Efficient Quantum Walk Circuits for Metropolis-Hastings Algorithm

TL;DR

This paper develops efficient quantum circuits for the Metropolis-Hastings algorithm, reformulating the quantum walk to avoid costly oracles and demonstrating potential polynomial speedups in heuristic optimization tasks.

Contribution

It introduces a new implementation of Szegedy's quantum walk that bypasses complex oracles and applies heuristic quantum algorithms to optimization problems.

Findings

Numerical results show polynomial quantum speedups in heuristic optimization.

Reformulated quantum walk closely follows classical Metropolis-Hastings walk.

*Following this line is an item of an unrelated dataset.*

Computed values

When the sodium cadmium titanium oxide Na2CdTiO4 in #82 is calculated with HSE06, the calculated band gap is 4.4 eV.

Avoids costly arithmetic operations in quantum oracle implementation.

Abstract

We present a detailed circuit implementation of Szegedy's quantization of the Metropolis-Hastings walk. This quantum walk is usually defined with respect to an oracle. We find that a direct implementation of this oracle requires costly arithmetic operations and thus reformulate the quantum walk in a way that circumvents the implementation of that specific oracle and which closely follows the classical Metropolis-Hastings walk. We also present heuristic quantum algorithms that use the quantum walk in the context of discrete optimization problems and numerically study their performances. Our numerical results indicate polynomial quantum speedups in heuristic settings.